Task requirements: Every line of the data that includes "electronic" should be copied out.

Data to process:

Computed values

ZrO2 in the monoclinic P21/c phase, La substituting on 3.12% of cation sites and Cl on 1.56% of anion sites, fully relaxed Zr31LaO63Cl supercell, one special quasi-random structure by r2SCAN+rVV10 -> effective number of nearest neighbors of Cl 3.3, mean bond length around Cl 2.578 Å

Ga₂AgAsSe₂ (I4̄m2) by derived from AMSET without the carriers' screening of phonons (r²SCAN's bands fitted to HSE06's, with spin-orbit coupling), and from the phonons' Boltzmann equation (r²SCAN) → maximum n-type thermoelectric figure of merit at 300 K using the computed κ_L 0.075
Ti₃PbN₂ (P6₃/mmc) by r2SCAN → mean atomic volume 13 Å3/atom
(100) Fe₃ZrGe₂ surface (Pmmn) by r2SCAN → E_surf 1.9 J/m²
PdHf₂ (I4/mmm) by r2SCAN → shear modulus μ 58 GPa, modulus of elasticity 153 GPa
MnP-type WP (Pnma) by r²SCAN, from the optical spectrum → intraband plasma frequency 3.65 eV
NbLiO₂ (P6₃/mmc) by HSE06 → calculated smallest direct gap 2.44 eV, ρ 5.81 g/cm^3, energy above the convex hull of competing phases -118 meV/atom
Zn₂YBaGe₂ (P6₃/mmc) by r2SCAN → maximum on-site magnetic moment 0.10 Bohr magnetons, spontaneous magnetization 0.05 T, absolute value of the spin polarization at E_F 24 %
Pb3TiO5 (P4/nmm) by r²SCAN+rVV10 with the gap of HSE06, with independent particles → max. principal optical refractive index extrapolated to zero photon energy 2.48, single-oscillator energy E_0 5.9 eV
ordered Ga₀.₈₇₅Al₀.₁₂₅As (F4̄3m) by r2SCAN → lattice thermal conductivity along the a axis at 300 K from the Boltzmann transport equation with r2SCAN 33.20 W m-1 K-1, component of the lattice thermal conductivity tensor along b at 300 K (DFT-r2SCAN, BTE) 33.20 W m-1 K-1, lattice contribution to the c-axis thermal conductivity at 300 K from Boltzmann transport theory at the r2SCAN level 33.20 W m-1 K-1, phonon mean free path at which the normalized cumulative κ_L reaches 0.5 (BTE with r2SCAN, T = 300 K) 327.1 nm, Tr(κ_L)/3 of the isotopically pure material at 300 K (BTE, r2SCAN functional) 34.06 W m-1 K-1, proportion of heat-carrying phonon scattering due to four-phonon interactions in an r2SCAN BTE calculation at 300 K 9.0 %
(061) CuHf₂Si₄ surface (Cmcm) by r2SCAN → E_surf 1.7 J/m²
Ti₆SiN₄ (Cmcm) by phonons alone in r²SCAN, at 300 K → electronic mean free path ℓ at T = 300 K calculated with r²SCAN 2.7 nm
Al₂CS (I4̄2d) by strained cells' stresses (r²SCAN+rVV10) → longitudinal modulus M passed to AMSET 222 GPa
tetragonal zircon VBiO₄ by r²SCAN+rVV10 → total magnetic moment per atom 0.0 μB/atom
CaB₂C₆ (Cccm) by r²SCAN+rVV10 → ρ 2.16 g/cm^3, energy of cohesion 7.00 eV/atom, electronic density of states at the Fermi level N(E_F) 0.003 per eV per atom
In₂BaSb₄ (Pnma) by r²SCAN+rVV10 → ρ 6.22 g/cm^3, energy above the convex hull of competing phases 1 meV/atom, energy of cohesion 3.17 eV/atom; vs measured: density 6.327 g/cm³ (orthorhombic, calculated from lattice parameters)
(011) C₆O₃N₆ surface (P2₁) by r²SCAN+rVV10 → E_surf 0.1 J/m²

Calculations on Ho₂MgRu₂Si₃ [No. 63] with r²SCAN yield an enthalpy of formation of -0.76 eV atom⁻¹.

With r²SCAN+rVV10, we obtain for a Ta₃Pd₆Hg₂(001) slab [No. 71] a WF of 4.28 eV.

Calculations on YVO₄ [No. 141] with r²SCAN+rVV10 yield a K0 of 144 GPa. Measurements on it find a bulk modulus of 130 GPa (powder, high-pressure X-ray diffraction in nitrogen).

With r²SCAN, we obtain for Zr₆Os₄Tl₃ [No. 139] a mass density of 12.20 g/cc, a formation energy ΔEcp relative to the most competing phases of 65 meV per atom, an atomisation energy per atom of 5.98 eV atom⁻¹ and a density of states at the Fermi level of 0.44 per eV per atom.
TaMn$_{4}$Al$_{3}$ intermetallic (P4/mmm) was studied in HSE06 (remark: doubtful: the cell is unstable against strain in DFT), where its bulk modulus B$_{0}$ equals 91 GPa. CaGeTe$_{2}$ (P4/mmm) was studied in vdW-DF-cx (remark: doubtful: the differences between the cells may be largely numerical noise or rounding), where its bulk modulus B$_{0}$ equals 46 GPa. Sc$_{5}$PtAg$_{4}$ intermetallic (P4/mmm) was studied in PET-OMat-S (machine-learned potential), where its bulk modulus B$_{0}$ equals 85 GPa. Within SevenNet-l3i5 (machine-learned potential), CeSeF (P63/mmc) is found to have a bulk modulus B$_{0}$ of 73 GPa. Within PET-OMat-S (machine-learned potential), Mn$_{3}$FePt$_{4}$ intermetallic (P4/mmm) (remark: not the ground state) is found to have a bulk modulus B$_{0}$ of 165 GPa. Within PET-OMAD-S (machine-learned potential), AgBGe4N4 (P-43m) (remark: doubtful: the cell is unstable against strain in DFT) is found to have a bulk modulus B$_{0}$ of 33 GPa. Within r2SCAN, BaAu$_{2}$ intermetallic (Cmmm) is found to have a bulk modulus B$_{0}$ of 51 GPa. hafnium selenide (Hf$_{2}$Se$_{3}$) (C2/m) was studied in PBEsol, where its bulk modulus B$_{0}$ equals 76 GPa.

amorphous Ta2O5 surface bearing 4.7 OH groups per nm², reaction O-H* + Ru(EtCp)2 → O-Ru(EtCp)* + EtCpH (Ru(EtCp)2 = bis(ethylcyclopentadienyl)ruthenium) at a full inhibitor layer of (dimethylamino)trimethylsilane (bound by SiMe3(NMe2) + H* → SiC3H9* + C2H7N; 3.9 per nm²), slab cell with a surface area of 1.27 nm²; ωB97M-V//r2SCAN+rVV10 (remark: not checked against measurements; crowded by its periodic images; from a constrained structure, not a true saddle; one patch of a glass that a learned potential made; the slab has a lower form); transition-state energy relative to the adsorbed state: 6.91 eV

Mg3HgGe2Se8 (C2) by optB88-vdW -> mean electron mass 0.12 electron masses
Simulation summary

beta-Si3N4, interstitial carbon atom (C_i), charge state -1, Cs symmetry | HSE06 at r²SCAN's lattice | C–N bond length at the defect 1.466 Å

{"compound": "MnFe14Si", "space_group": "Pm-3m", "method": "r²SCAN", "bulk modulus [GPa]": 166}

Computed values

1. Li5BiMgSn5O16 in C2221, (110) surface, on: anion: DFT-r2SCAN H adsorption energy at an anion site -1.67 eV
2. CuBaSi$_2$O$_6$(001) in I4/mmm, #139, on: anion: DFT-r2SCAN H adsorption energy at an anion site -0.04 eV
3. Nb$_6$In$_5$MgO$_{24}$(2$\bar{1}$1) in P$\bar{1}$, #2, on: anion: DFT-r2SCAN H adsorption energy at an anion site -2.91 eV
4. Sr5V3O13 in P-3, (0001) surface: r2SCAN+U H adsorption energy at an anion site 0.44 eV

With r²SCAN molecular dynamics, we obtain for the recoil ejection of H from the surface of β-Si3N4(0001) with 6.0 Si-H and 6.0 NH per nm² (single recoil event of 4.375 eV, outermost H knocked outward at 0° to the surface normal, 1 H-Si bond to the substrate, 1.50 nm² supercell at 0 K) a local magnetic moment in the atomic spheres of the H at 1.94 fs of 0.00 μ_B, a local magnetic moment in the atomic spheres of the H at 4.3 fs of 0.00 μ_B, a local magnetic moment in the atomic spheres of the H at 7.55 fs of 0.26 μ_B, a local magnetic moment in the atomic spheres of the H at 11.97 fs of 0.32 μ_B and a local magnetic moment in the atomic spheres of the H at 17.65 fs of 0.35 μ_B.
Calculations on the recoil ejection of H from the surface of Si(100)-(2×1), with one H on each dimer atom, then modified (added HCl: 2.5 per nm²) (kick along the outward normal to the H atom, which has 1 H-Si bond to the surface and lies 0.32 Å below the highest atom, 1.18 nm² cell at 0 K, one trajectory after a recoil of 4.171 eV) with r²SCAN molecular dynamics yield a local magnetic moment in the atomic spheres of the H at 1.96 fs of 0.00 μ_B, a local magnetic moment in the atomic spheres of the H at 4.27 fs of 0.00 μ_B, a local magnetic moment in the atomic spheres of the H at 7.42 fs of 0.28 μ_B, a local magnetic moment in the atomic spheres of the H at 11.76 fs of 0.34 μ_B and a local magnetic moment in the atomic spheres of the H at 19.39 fs of 0.38 μ_B.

Calculated properties

A Si-on-Ga substitution adjacent to an Al-on-Ga substitution in InGaZnO4 (P2/m) (ordered rows of Ga and Zn, defect charge +1, C1 (pseudo-Cs) symmetry) was studied in DFT (r2SCAN), where its mean distance from Si to 4 O neighbours (for the defect's Si) equals 1.657 Å, its mean distance from Al to 4 O neighbours (for the defect's Al) equals 1.787 Å and its net spin moment equals 0 μB.

Ir on Si's site in α-quartz SiO2 (P3221) (charge -3, spin 1, about C1 symmetry, nucleus: O with 1 Si at 1.69 Å and 1 Ir at 1.91 Å, part of the defect, 1.91 Å from the atom with the most spin) was studied in DD-PBE0 on HSE06 geometries (remark: the ground state is unsure), where its isotropic ¹⁷O hyperfine coupling a equals -9.83 MHz, its axial ¹⁷O hyperfine coupling b (A∥ = a + 2b) equals -13.1 MHz and its net spin on the atom (in its Voronoi cell) equals 0.164 electrons.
crystal	space group	system	functional	remark	result
tetragonal GeO2	-	Ce substitutional on Ge	r²SCAN with HSE06 band edges + a polaron self-interaction correction	not checked against measurements	zero-phonon line (ZPL) for electron capture at q = +1 3.48 eV; lattice reorganization energy λ (e⁻ capture, initial q = +1) 1.15 eV; mean phonon energy of the q → q − 1 electron-capture transition with q = +1 68 meV; lower-bound Huang-Rhys factor for capture of an electron by the defect with charge +1 17.0; classical barrier for electron capture by multiphonon emission at a center of charge +1 1.18 eV; PL FWHM (300 K, electron capture, initial charge +1) 0.71 eV
beta-Si3N4	P63/m	v_N-Ti_Si pair, charge -3, spin 1, on the N site with 3 Si at a mean 1.74 Å, about Cs symmetry, nucleus: Ti with 3 N at 2.02 to 2.11 Å and 2 Si at 2.48 Å, part of the defect and with the most spin	HSE06	transition-metal guests' couplings missed their lab check; the ground state is unsure; the orbital term is left out, and may be large	⁴⁷Ti anisotropic hyperfine coupling b (A∥ = a + 2b) -4.66 MHz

{"formula": "WAgNi4", "sg": "F-43m, no. 216", "xc": "DFT (PBEsol)", "average volume per atom [Å^3/atom]": 12}
{"formula": "W2SnP", "sg": "P4mm", "xc": "r2SCAN+rVV10", "average volume per atom [Å^3/atom]": 16}
{"formula": "ordered Ga0.2Al0.8N", "sg": "Imm2, no. 44", "xc": "r2SCAN meta-GGA", "average volume per atom [Å^3/atom]": 11}
{"formula": "WAlO4", "sg": "P21/c", "xc": "BEEF-vdW", "average volume per atom [Å^3/atom]": 10, "experimental value": "WAlO4 (C2/m): volume = 9.78 Å³/atom (diffraction)"}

formula; space group; theory; result
BN₃Zr₄; Pm3̄m; r2SCAN; "superconducting gap 0.81 meV; gap spread 62 %; London penetration depth 47 nm; coherence length 110 nm; Sommerfeld coefficient with phonon enhancement 8.9 mJ/(K² mol of formula units); states of both spins at Fermi level 0.29 per eV per atom"
HfN₂Sc; P4/mmm; r2SCAN; "superconducting gap 0.12 meV; gap spread 130 %; London penetration depth 34 nm; coherence length 1300 nm; Sommerfeld coefficient with phonon enhancement 2.7 mJ/(K² mol of formula units); states of both spins at Fermi level 0.20 per eV per atom"
Al₅Au₂Sr; Immm; r2SCAN; "superconducting gap 0.018 meV; London penetration depth 47 nm; coherence length 7000 nm; Sommerfeld coefficient with phonon enhancement 6.8 mJ/(K² mol of formula units); states of both spins at Fermi level 0.27 per eV per atom; plasma energy 4.9 eV"
Ba₂Bi; I4/mmm; PBEsol with spin–orbit coupling; "superconducting gap 0.081 meV; London penetration depth 130 nm; coherence length 480 nm; Sommerfeld coefficient with phonon enhancement 7.2 mJ/(K² mol of formula units); states of both spins at Fermi level 0.67 per eV per atom; plasma energy 1.8 eV"
RhSi₃Th; I4mm; PBEsol with spin–orbit coupling; "superconducting gap 0.027 meV; London penetration depth 60 nm; coherence length 3100 nm; Sommerfeld coefficient with phonon enhancement 5.4 mJ/(K² mol of formula units); states of both spins at Fermi level 0.33 per eV per atom; plasma energy 3.9 eV"
C₂OZr₃; C2/m; r2SCAN; "superconducting gap 0.13 meV; London penetration depth 48 nm; coherence length 750 nm; Sommerfeld coefficient with phonon enhancement 5.4 mJ/(K² mol of formula units); states of both spins at Fermi level 0.27 per eV per atom; plasma energy 4.9 eV"
La₂NiPt₃Si₄; P4̄m2; PBEsol with spin–orbit coupling; "superconducting gap 0.55 meV; gap spread 68 %; London penetration depth 66 nm; coherence length 91 nm; Sommerfeld coefficient with phonon enhancement 25 mJ/(K² mol of formula units); states of both spins at Fermi level 0.62 per eV per atom"
SrZr4Se8; R-3m; r2SCAN; "superconducting gap 0.10 meV; London penetration depth 88 nm; coherence length 640 nm; Sommerfeld coefficient with phonon enhancement 17 mJ/(K² mol of formula units); states of both spins at Fermi level 0.38 per eV per atom; plasma energy 2.7 eV"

Calculated properties

r2SCAN+rVV10 gives alpha-CsCl a CBM effective mass of 0.60 m_0.

r2SCAN+rVV10 predicts that Hg2In2ThI6 (space group C2/m) has a formation energy relative to the convex hull of 98 meV atom⁻¹, a cohesive energy Ec of 2.71 eV/atom, a density of 5.68 g/cm³ and a SOC-corrected formation energy of -0.701 eV/atom.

Exercise response:
Ti₆SiN₄ (Cmcm) by phonons alone in r²SCAN, at 300 K → electronic mean free path ℓ at T = 300 K calculated with r²SCAN 2.7 nm
CaB₂C₆ (Cccm) by r²SCAN+rVV10 → ρ 2.16 g/cm^3, energy of cohesion 7.00 eV/atom, electronic density of states at the Fermi level N(E_F) 0.003 per eV per atom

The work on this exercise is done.